Three plays scheduled for 2005 season

With one season behind them, Brian and Paula Alprin are looking forward to opening Natural Theatricals’ new season on June 24.

“We evaluated last season and decided we wanted to return,” said Brian Alprin. “We want to be here for a long time.”

Brian Alprin will be directing “Ion” by Euripides and Paula Alprin will play the lead role of Kreousa in that production.

Natural Theatricals announced that three new productions will make up its 2005 summer season. In addition to “Ion,” which runs June 24 through July 17, they will present “Herakles” from Aug. 5 through Aug. 28 and “Alexa’s Necklace” from Sept. 9 through Oct. 2.

Brian Alprin said that there are common themes running through each show, and Paula Alprin said, “The universal theme is a parent’s genuine love for their children.”

Actors returning from last season include Manolo Santalla, who plays Xouthos in "Ion;" he played Lichas in last season's "The Women of Trachis." James Senavitis, who plays the Waiter in "Herakles," played an Attendant in last season's "The Women of Trachis." Also returning is Aimee Meher-Homji, who plays a triple role in "Alexa's Necklace;" she played chorus in last season's "The Women of Trachis." Jennifer Berg, who plays Alexa in "Alexa's Necklace," played Terry in last season's "Antigua."

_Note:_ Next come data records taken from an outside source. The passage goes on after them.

Machine-learning estimates, not calculations

ML-predicted r²SCAN+rVV10 predicts that NbAs(103)/Cu(100) has an ideal work of separation of 2.36 J m-2.
ML-predicted r²SCAN+rVV10 predicts that CuMnAs(100)/PdCu₃(100) has an ideal work of separation of 2.79 J m-2.
ML-predicted r²SCAN+rVV10 gives Pt₂Si₃(0001)/TiIr₃(110) an ideal work of separation of 5.05 J m-2.
ML-predicted r²SCAN+rVV10 predicts that InSe(0001) [P6₃/mmc]/Bi₂O₂S(021) has an ideal work of separation of 0.26 J m-2.
ML-predicted r²SCAN+rVV10 gives NdGa₂(0001)/YB₁₂(100) an ideal work of separation of 3.11 J m-2.
ML-predicted r²SCAN+rVV10 predicts that Au(100)/BaF₂(111) (remark: this method failed a lab check: work of separation) has an ideal work of separation of 0.48 J m-2.
ML-predicted r²SCAN+rVV10 gives BeO₂H₂(001)/BeO(112̄0) an ideal work of separation of 1.44 J m-2.
ML-predicted r²SCAN+rVV10 gives Zr₉S₂(001)/Nb(110) an ideal work of separation of 3.74 J m-2.
ML-predicted r²SCAN+rVV10 predicts that P4/mbm Nb3B2(110) on Cc Cu2GeS3(010) (remark: this method failed a lab check: work of separation) has an ideal work of separation of 3.63 J m-2.
ML-predicted r²SCAN+rVV10 predicts that ErSb(100)/NbP(001) has an ideal work of separation of 2.55 J m-2.
ML-predicted r²SCAN+rVV10 predicts that Ca₂SnO₄(010)/SnNb₂O₆(100) has an ideal work of separation of 1.28 J m-2.
ML-predicted r²SCAN+rVV10 gives TiSi(210)/Ta₃Al₂C(100) an ideal work of separation of 3.4 J m-2.
ML-predicted r²SCAN+rVV10 predicts that P4/mmm MnPt(101) on Pnnm PtGe2(010) has an ideal work of separation of 2.55 J m-2.
ML-predicted r²SCAN+rVV10 gives Cd(0001) on B-ended YB2(0001) (aluminium diboride structure) (remark: this method has passed no lab check, and failed one on pairs that react) an ideal work of separation of 2.15 J m-2.
ML-predicted r²SCAN+rVV10 gives VNi₃(001)/Mo₅Ge₃(100) an ideal work of separation of 3.51 J m-2.
ML-predicted r²SCAN+rVV10 predicts that Pb(100)/Th₂N₂Te(101) (remark: this method failed a lab check: work of separation) has an ideal work of separation of 0.7 J m-2.
ML-predicted r²SCAN+rVV10 gives K₂Te(110)/YScO₃(001) an ideal work of separation of 0.88 J m-2.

Paula Alprin said that all the actors are professional actors.

In his Director’s Notes, Brian Alprin comments: “We began last season by presenting a rarely performed Sophoclean tragedy, “The Women of Trachis,” in a new translation by Carl R. Mueller and Anna Krajewska-Wieczorek. Our taste for rarely seen works drew us to a play whose last documented professional performance in North America had been more than 40 years earlier. We also felt proud to present a smart new translation, which had already begun to reach a reading audience among aficionados of Greek drama but which had not yet been performed on a professional stage.

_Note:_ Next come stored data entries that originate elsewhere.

Surrogate-model predictions

surrogate hybrid DFT (HSE06) predicts that Lu on Hf's site next to Si on Hf's site in HfO2 (Pca21) has a binding energy Eb (isolated defects minus complex) for (Lu_Hf-Si_Hf)^{•} from Lu_Hf^{×} + Si_Hf^{•} of 0.44 eV.

surrogate hybrid DFT (HSE06) gives As on Al's site next to As on N's site in wurtzite AlN (P63mc) a binding energy Eb (isolated defects minus complex) for (As_Al-As_N)^{×} from As_Al^{×} + As_N^{×} of 1.01 eV.

surrogate hybrid DFT (HSE06) gives Si on C's site next to Zn on C's site in C (Fd-3m) a binding energy Eb (isolated defects minus complex) for n-type limit, EF = Ec of -1.95 eV.

surrogate hybrid DFT (HSE06) predicts that substitutional carbon on the oxygen site adjacent to substitutional tantalum on the titanium site in anatase (TiO2) has a binding energy Eb (isolated defects minus complex) for neutral pair from neutral constituents of 0.65 eV.

estimated hybrid DFT (HSE06) predicts that substitutional copper on the gallium site adjacent to substitutional titanium on the gallium site in wurtzite GaN (P63mc) has a binding energy Eb (isolated defects minus complex) for neutral pair from neutral constituents of 2.82 eV.

ML-predicted hybrid DFT (HSE06) gives substitutional beryllium on the tin site adjacent to substitutional magnesium on the tin site in α-SnO (P4/nmm) a binding energy Eb (isolated defects minus complex) for (Be_Sn-Mg_Sn)^{×} from Be_Sn^{×} + Mg_Sn^{×} of 0.28 eV.

ML-hybrid DFT (HSE06) gives substitutional barium on the zirconium site adjacent to substitutional tantalum on the zirconium site in monoclinic ZrO2 a binding energy Eb (isolated defects minus complex) for (Ba_Zr-Ta_Zr)^{••} from Ba_Zr^{•} + Ta_Zr^{•} of 0.07 eV.

estimated hybrid DFT (HSE06) gives C on O's site next to Ga on Cu's site in Cu2O (Pn-3m) a binding energy Eb (isolated defects minus complex) for (C_O-Ga_Cu)^{•} from C_O^{×} + Ga_Cu^{•} of 1.48 eV.

ML-predicted hybrid DFT (HSE06) predicts that substitutional fluorine on the oxygen site adjacent to substitutional sulfur on the oxygen site in alpha-quartz SiO2 (P3221) has a binding energy Eb (isolated defects minus complex) for (F_O-S_O)^{•} from F_O^{•} + S_O^{×} of 0.59 eV.

surrogate hybrid DFT (HSE06) gives substitutional fluorine on the oxygen site adjacent to substitutional phosphorus on the oxygen site in monoclinic Ga2O3 a binding energy Eb (isolated defects minus complex) for (F_O-P_O)^{••••••} from F_O^{•} + P_O^{•••••} of -1.22 eV.

surrogate hybrid DFT (HSE06) predicts that substitutional silver on the boron site adjacent to substitutional silicon on the boron site in h-BN (P63/mmc) has a binding energy Eb (isolated defects minus complex) for neutral pair from neutral constituents of 3.3 eV.

ML-hybrid DFT (HSE06) predicts that Mn on Mo's site next to interstitial H in 2H-MoS2 (P63/mmc) has a binding energy Eb (isolated defects minus complex) for p-type limit, EF = Ev of -0.24 eV.

surrogate hybrid DFT (HSE06) predicts that substitutional tantalum on the hafnium site adjacent to the fluorine interstitial in ordered Hf0.5Zr0.5O2 (Pc) (long-range-ordered alloy) has a binding energy Eb (isolated defects minus complex) for (Ta_Hf-F_i)′′ from Ta_Hf′ + F_i′ of 0.16 eV.

ML-estimated hybrid DFT (HSE06) predicts that substitutional zirconium on the yttrium site adjacent to a native yttrium interstitial in cubic Y2O3 (Ia-3) has a binding energy Eb (isolated defects minus complex) for (Zr_Y-Y_i)^{••} from Zr_Y^{•} + Y_i^{•} of 0.55 eV.

surrogate hybrid DFT (HSE06) gives substitutional carbon on the oxygen site adjacent to the nitrogen interstitial in rutile SnO2 a binding energy Eb (isolated defects minus complex) for neutral pair from neutral constituents of 3.02 eV.

ML-predicted hybrid DFT (HSE06) gives C on Ga's site next to N on As's site in zinc-blende GaAs (F-43m) a binding energy Eb (isolated defects minus complex) for (C_Ga-N_As)′ from C_Ga′ + N_As^{×} of 0.68 eV.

“This year, Natural Theatricals is continuing in the same vein. We inaugurate our second season of Greek theater with another rarely seen play, also in a new translation. While Euripides’ 'Ion' is perhaps marginally more frequently performed these days than 'The Women of Trachis,' we anticipate that only a small minority of our patrons will have seen it before.”

Brian Alprin also said, “We think the season has something for everybody — mystery, magic, intrigue, dramatic complexity and timeless plots.”

“We’re hoping to attract a wide population of people drawn to classics and Greek myth. We hope that modern audiences will identify with the characters. There are human conditions and characters that span the millennia,” said Paula Alprin.

TRANSLATOR Deborah H. Roberts writes in her Translator’s Notes: “... The story of Ion is a relatively late addition to the body of Greek myth and does not always include the divine parentage that is clearly a compliment to Athens. Euripides dramatizes and elaborates this complimentary version of the myth, but complicates our response both by playing parts of the story out in a comic register and by taking seriously, as the stuff of tragedy, the familiar mythic situation of the woman who bears a child to a god. He grants the solemnity of tragedy not so much to the divine all-knowing father (whose comic misjudgment of human behavior the play makes plain) as to the sorrowful short-sighted mother and son and their shared but competing experiences of irremediable loss — a loss that, in the play’s final comedic turn, is in fact remedied.”

As in last year, all of the shows will be held at the George Washington Masonic National Memorial and Paula Alprin said, “It really worked out. They are wonderful people and very supportive of what we do.”

Brian Alprin believes that the Masonic National Memorial deserves to be a regional cultural center, and said, “It is such a great showpiece, but it’s undiscovered and we want to help make it be better known.”

Brian Alprin said that success for them will be defined, if at the end of the season, people say they’re not like other theater groups and they have a clear theme, consistent approach and high–quality productions.